Why sustainability and innovation are completely intertwined

This article was originally published by Outcome where I am a partner

My colleague Dan was doing some research on LinkedIn and was surprised at how few people mention both innovation and sustainability in their profile headline. I think innovation and sustainability are completely intertwined – and are only going to become more so over the next few years.  

Incremental changes

A company starts by asking what it can do to be more sustainable.  There are some relatively quick wins, which might be changing to a renewable electricity supply or changing your default printer settings to double-sided black-and-white.  These will all make a genuine difference, especially if every company globally makes these small changes. But on their own they’re not enough.

So then a company might start looking at more technically challenging changes.  This could be substantially reducing or eliminating plastic packaging from the supply chain; a clothing company shifting from using conventionally farmed cotton to organic cotton, recycled cotton or bamboo. These sorts of changes aren’t easy to make and can require substantial commitment and investment – they may involve changing a complex supply chain.  Some change the actual product more than others. What these changes aren’t doing, however, is changing the fundamental business model – in the clothing company example, the company still sells clothing.  Its proposition and market may evolve due to its more sustainable offering and potential change in price point.  But it’s still in the business of selling clothing to consumers.

Challenging the whole business model

What if they look at the sustainability problem at a different level? What if they challenge their entire business model? 

A problem at the root of the climate crisis is mass consumption.  We’ve developed some terrible consumption habits in developed countries (i.e. those countries which are the main drivers of climate change).  We buy things we don’t need, we dispose of them long before their useful life is up, we create and use single use products – we have far too much stuff, we’re addicted to buying more of it and our economy relies on us buying more to fuel economic growth.

Coming back to our clothing company… their business model is based on driving consumption – the more clothes people buy, the more financially successful their business. While that remains their business model, they are part of the problem.  They can de-carbonise their supply chain as much as they like – they are still incentivised to want people to buy more and more stuff.

What about helping to stop this problem of over-consumption of new stuff and waste?   That’s the real problem.  This could be an interesting starting point for rethinking their whole business model.  For example, could they create a platform that fuels a circular economy, helping people recycle their old clothes?  Once that platform is established for the clothing industry, could it be scaled into other consumer products?  And beyond?

Now we don’t have a clothing company anymore – we have a technology business with a platform business model.  This is transformational innovation, responding to the problems within the market and creating a solution that is generating a more sustainable form of value.

The innovation toolkit

The tools we have in our innovation toolkit help us understand the root-cause problem we should be addressing, challenge assumptions and stretch our thinking when shaping solutions.  These are all things that we need to do if we’re going to respond effectively to the climate crisis.

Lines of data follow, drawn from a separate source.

DFT results

crystal, symmetry, system, theory, result, expt.
Ba2Au4ZnGaIn2, "C222, orthorhombic", -, PBEsol, a-axis lattice constant 6.351 Å; cell length b 11.77 Å; lattice parameter c 6.400 Å; crystal density 9.903 g/cc; mean nearest-neighbour distance 2.871 Å, -
Sn2Ge7Si3, P3m1, -, r2SCAN, a-axis lattice constant 4.063 Å; lattice parameter c 20.15 Å; crystal density 4.785 g/cc; mean nearest-neighbour distance 2.455 Å; minimum first-shell coordination distance d_min of Si 2.362 Å; maximum first-shell Si–neighbour separation r_max 2.540 Å, -
GaAl2N3, "Imm2, orthorhombic", at 3 GPa, r2SCAN, a-axis lattice constant 3.107 Å; cell length b 9.320 Å; lattice parameter c 4.389 Å; crystal density 4.331 g/cc; mean nearest-neighbour distance 1.888 Å; minimum first-shell coordination distance d_min of N 1.875 Å, -
strontium aluminate, "Pnma, orthorhombic", -, HSE06, a-axis lattice constant 9.209 Å; cell length b 2.902 Å; lattice parameter c 10.58 Å; crystal density 4.828 g/cc; mean nearest-neighbour distance 1.995 Å, -
NaAgAl2S2Te2, "C2, monoclinic", -, r2SCAN, a-axis lattice constant 8.696 Å; cell length b 10.58 Å; lattice parameter c 6.067 Å; crystal density 3.983 g/cc; mean nearest-neighbour distance 2.467 Å; angle β between the conventional lattice vectors a and c 131.1 °, -
PbSnSe2, "Cm, monoclinic", -, r²SCAN+rVV10, a-axis lattice constant 7.228 Å; cell length b 4.175 Å; lattice parameter c 8.013 Å; crystal density 6.967 g/cc; mean nearest-neighbour distance 2.885 Å; mean bond length at the Se site for 3-fold coordination 2.885 Å, -
K2MgC2O6, "R-3m, rhombohedral", -, HSE06, a-axis lattice constant 5.160 Å; lattice parameter c 17.55 Å; crystal density 2.740 g/cc; mean nearest-neighbour distance 1.626 Å, "a = 5.154, c = 17.288 Å (single crystal, synchrotron single-crystal XRD), density 2.671 g/cm³ (single crystal)"
Ca3La2, "R-3m, rhombohedral", at 6 GPa, r2SCAN, a-axis lattice constant 3.585 Å; lattice parameter c 44.43 Å; crystal density 4.010 g/cc; mean nearest-neighbour distance 3.530 Å; minimum first-shell coordination distance d_min of Ca 3.585 Å; maximum first-shell Ca–neighbour separation r_max 3.659 Å, -
RbInSe, "Cmcm, orthorhombic", -1% uniaxial strain along [010], r2SCAN, a-axis lattice constant 4.119 Å; cell length b 18.18 Å; lattice parameter c 5.388 Å; crystal density 4.598 g/cc; mean nearest-neighbour distance 2.998 Å; minimum first-shell coordination distance d_min of Rb 3.472 Å, -
Be, P63/mmc, -, r2SCAN, a-axis lattice constant 2.266 Å; lattice parameter c 3.558 Å; crystal density 1.892 g/cc; mean nearest-neighbour distance 2.208 Å; minimum first-shell coordination distance d_min of Be 2.208 Å; maximum first-shell Be–neighbour separation r_max 2.266 Å, "a = 2.29 Å (hexagonal), density 1.82 g/cm³ (hexagonal, 293 K)"
FePdNi, "I4mm, tetragonal", -, PBEsol, a-axis lattice constant 2.626 Å; lattice parameter c 10.64 Å; crystal density 10.00 g/cc; mean nearest-neighbour distance 2.507 Å, -
WSb2, "I4/mcm, tetragonal", -, r2SCAN, a-axis lattice constant 6.612 Å; lattice parameter c 5.752 Å; crystal density 11.29 g/cc; mean nearest-neighbour distance 2.881 Å; mean bond length at the W site for 10-fold coordination 2.882 Å, -
CsTlZrF6, P312, -, r2SCAN, a-axis lattice constant 6.648 Å; crystal density 4.211 g/cc; mean nearest-neighbour distance 2.216 Å, -
Ag4TiTe4, "I-42m, tetragonal", -, r2SCAN, a-axis lattice constant 6.458 Å; lattice parameter c 12.71 Å; crystal density 6.200 g/cc; mean nearest-neighbour distance 2.719 Å; minimum first-shell coordination distance d_min of Te 2.693 Å; maximum first-shell Te–neighbour separation r_max 2.867 Å, -
Sr2Ca2Ru4SiGe3, I4mm, +0.8% biaxial strain in the (001) plane, r2SCAN, a-axis lattice constant 6.178 Å; lattice parameter c 13.77 Å; crystal density 5.720 g/cc; mean nearest-neighbour distance 2.643 Å; minimum first-shell coordination distance d_min of Ca 2.981 Å; maximum first-shell Ca–neighbour separation r_max 3.635 Å, -
CsNO3, Pmmn, -1% biaxial strain in the (100) plane, r2SCAN, a-axis lattice constant 5.631 Å; cell length b 6.110 Å; lattice parameter c 5.035 Å; crystal density 3.737 g/cc; mean nearest-neighbour distance 1.629 Å; minimum first-shell coordination distance d_min of N 1.254 Å, "unstrained CsNO3 (hexagonal, P31): density 3.687 g/cm³"
HfSnS4, "I-4, tetragonal", -, r2SCAN, a-axis lattice constant 5.835 Å; lattice parameter c 10.38 Å; crystal density 4.000 g/cc; mean nearest-neighbour distance 2.399 Å, -
ZrInSeS, "R3m, rhombohedral", -, r2SCAN, a-axis lattice constant 3.656 Å; lattice parameter c 25.64 Å; crystal density 5.323 g/cc; mean nearest-neighbour distance 2.796 Å, -
HfZr3V4Ge4, "I4mm, tetragonal", -, r2SCAN, a-axis lattice constant 5.242 Å; lattice parameter c 14.62 Å; crystal density 7.827 g/cc; mean nearest-neighbour distance 2.641 Å, -
WSTe, R3m, -, r²SCAN+D3(BJ), a-axis lattice constant 3.345 Å; lattice parameter c 40.06 Å; crystal density 8.815 g/cc; mean nearest-neighbour distance 2.521 Å; minimum first-shell coordination distance d_min of Te 2.704 Å; maximum first-shell Te–neighbour separation r_max 2.706 Å, -
Pt2CuAl, "P4/mmm, tetragonal", -, r2SCAN, a-axis lattice constant 3.972 Å; lattice parameter c 3.489 Å; crystal density 14.50 g/cc; mean nearest-neighbour distance 2.643 Å, -
YSc2Ga2N5, "R-3m, rhombohedral", -, r2SCAN, a-axis lattice constant 3.193 Å; lattice parameter c 38.02 Å; crystal density 5.760 g/cc; mean nearest-neighbour distance 2.216 Å, -
Mg5ZnS2Te4, "P3m1, trigonal", -, HSE06, a-axis lattice constant 4.335 Å; lattice parameter c 21.43 Å; crystal density 3.627 g/cc; mean nearest-neighbour distance 2.589 Å; minimum first-shell coordination distance d_min of S 2.348 Å; maximum first-shell S–neighbour separation r_max 2.582 Å, -
SnSi4C5, "Imm2, orthorhombic", -, r2SCAN, a-axis lattice constant 3.166 Å; cell length b 15.91 Å; lattice parameter c 4.490 Å; crystal density 4.275 g/cc; mean nearest-neighbour distance 1.904 Å, -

Some of the solutions we create will be incremental, some will change the product / service more fundamentally, others will involve completely rethinking the business model.  A company needs to be thinking about sustainability on all of these levels – a portfolio of activities, which will deliver different levels of impact over different timescales.  This is the same approach we take within innovation – having a portfolio of innovation projects from incremental to adjacent to transformational, each having a different risk-reward-time horizon profile and all coming together to create a balanced strategic response to external changes.

Innovation is about solving problems and creating value out of opportunities. The climate crisis is one of the biggest problems we have faced as humans. We’ve created a global economic system that’s not sustainable. If we don’t change now then we will create a world which will be very bad for humans, animals and business.  There are also many opportunities, for example from developing new technologies and industries based on renewables. We can use the tools in our innovation toolkit to challenge the status quo, understand the problems and opportunities, and design and deliver new products, services and business models.